Hank, good to hear from you again. Part of the Japanese error lay, I think, in only sending in one wave against Pearl Harbour. despite the warnings of the flight commander that it needed a second attack. Presumably if that had taken place the aircraft would have been armed with HE for effect against port installations. Fortunately Nagumo decided not to push his luck and sailed away leaving a job half done.
I have to say, in my not very expert opinion, that in the annals of warfare the courage of those torpedo bomber crews in pressing home their attacks against overwhelming opposition has rarely been equaled.
Posted by: David Duff | Monday, 15 May 2006 at 08:15
Thought this link might interest - it's an older cousin of mine, buried with full military honours at Arlington early last year. (If you picture Humphrey Bogart in The African Queen, that was more or less him.)

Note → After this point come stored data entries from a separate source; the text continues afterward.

formula	space group	system	functional	remark	result	measured
InAlTe3	R3m	substitutional germanium on the aluminum site (Ge_Al), substituted fraction x = 1/7	MACE-MPA-0 (machine-learned potential)	doubtful: it includes the strain energy of another functional's geometry	substitution energy 0.5 eV	-
YMn3Al2Ga2O12	C2/m	-	PBEsol	not the ground state	bulk modulus 218 GPa	-
Sr2Ag2ZrS5	C2/m	(010) surface, 7.7 Å film	HISS	-	calculated band gap 3.3 eV	-
Pb2CdS3	Cmcm	(001) surface plane, 5.8 Å thick film	r2SCAN+SOC	doubtful: it includes the strain energy of another functional's geometry	surface energy 0.1 J/m²	-
Nb	-	-	r2SCAN	-	lattice constant a 3.302 Å	a = 3.3 Å (bcc, 273 K)
ZrCuGa	Pnma	substitutional manganese on the copper site (Mn_Cu), substituted fraction x = 1/8	r2SCAN	doubtful	net spin moment of the cell 1.487 μB	-
Fe6CoPt	P4/mmm	-	PBEsol	-	formation energy 0.0 eV per atom	-
Ag6P2TeS7	Pm	-	PBEsol	-	volume 21 Å³ per atom	-
C15 TiCo2	-	substitutional beryllium on the cobalt site (Be_Co), 6.25% Be doping	r2SCAN	-	density of states within about 0.4 eV of the Fermi level 1.276 states/eV per atom	-
Hf2Ta3VC6	C2/m	neutral C vacancy (next to 3 Hf and 3 Ta), 36-atom cell	r2SCAN+rVV10+SOC	-	density of states within about 0.4 eV of the Fermi level 0.306 states/eV per atom	-
Mg3ZnS3Te	Pm	-	PBEsol	-	volume 24 Å³ per atom	-
CrTi2ZrN4	P4/mmm	substitutional hafnium on the zirconium site (Hf_Zr), substituted fraction x = 1/4	OFR2	-	density of states within about 0.4 eV of the Fermi level 0.413 states/eV per atom; spin polarisation near the Fermi level 0.89 %; net spin moment of the cell 9.546 μB; largest spin moment on one atom 2.569 μB	-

His grave's on a slope, looking down at the walls of the Pentagon. And what he thinks of the current administration's military efforts, heaven only knows.
http://www.travelforums.org/forums/printthread.php?t=14129
Posted by: Hilary Wade | Monday, 15 May 2006 at 10:02
Fascinating, Hilary, thanks. You can picture the man without ever having met him.

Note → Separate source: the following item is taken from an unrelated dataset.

DFT results

Calculations on Zr(NMe2)4 adsorbed on α-cristobalite SiO2(101) with 4.9 Si-CH3 per nm² (coverage 0.61 × 10¹⁴ cm⁻², molecular state) with rev-vdW-DF2//r2SCAN+rVV10 (remark: not checked against measurements) yield an adsorption energy, negative when adsorption is favourable of -0.51 eV.
With RPBE-D3//r2SCAN+rVV10, we obtain for HfCp(NMe2)3 adsorbed on Si(100)-(2×1), with one H on each dimer atom (coverage 0.85 per nm², intact) (remark: not checked against measurements) an adsorption energy, negative when adsorption is favourable of -0.62 eV.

Posted by: David Duff | Monday, 15 May 2006 at 10:33
David,
There was indeed a third wave planned against the port facilities at Pearl, but Nagumo chickened out when he received word that the Americans had actually managed to get a couple of fighter aircraft up, and they had had a few successes against the Japanese fighter-bombers. The surprise factor was blown, his destroyers lacked the extra fuel needed for the extra loiter-time, and he weighed the possibilities of the missing bombers from the two big American flat-tops searching and finding his vulnerable task-force against the tempting targets of the dry-docks and ammo-dumps scattered all around Pearl and the islands!
The American victory at Midway was due to many things and actions meshing together: the fantastic luck of the Task force commander in botching the despatch orders of the two strike forces; the Intelligence gained by the American decodes of the Japanese Naval codes; the chance appearance of the Yankee dive bombers when all the Jap bombers were struck below to re-arm and the Japaneses C.A.P. were all at low level after engaging the American torpedo aircraft; and lastly the heroic actions of those same torpedo crews who flew towards certain death because it was their DUTY! The men of Torpedo Three, Six and Eight who drove in against overwhelming odds, with only one survivor from Torpedo Eight's thirty fliers giving some idea of the losses suffered by the slow torpedo squadrons.
Your header says it all, but the "shit" eventually fell on the heads of the Japanese, and it couldn't have happened to a more deserving bunch!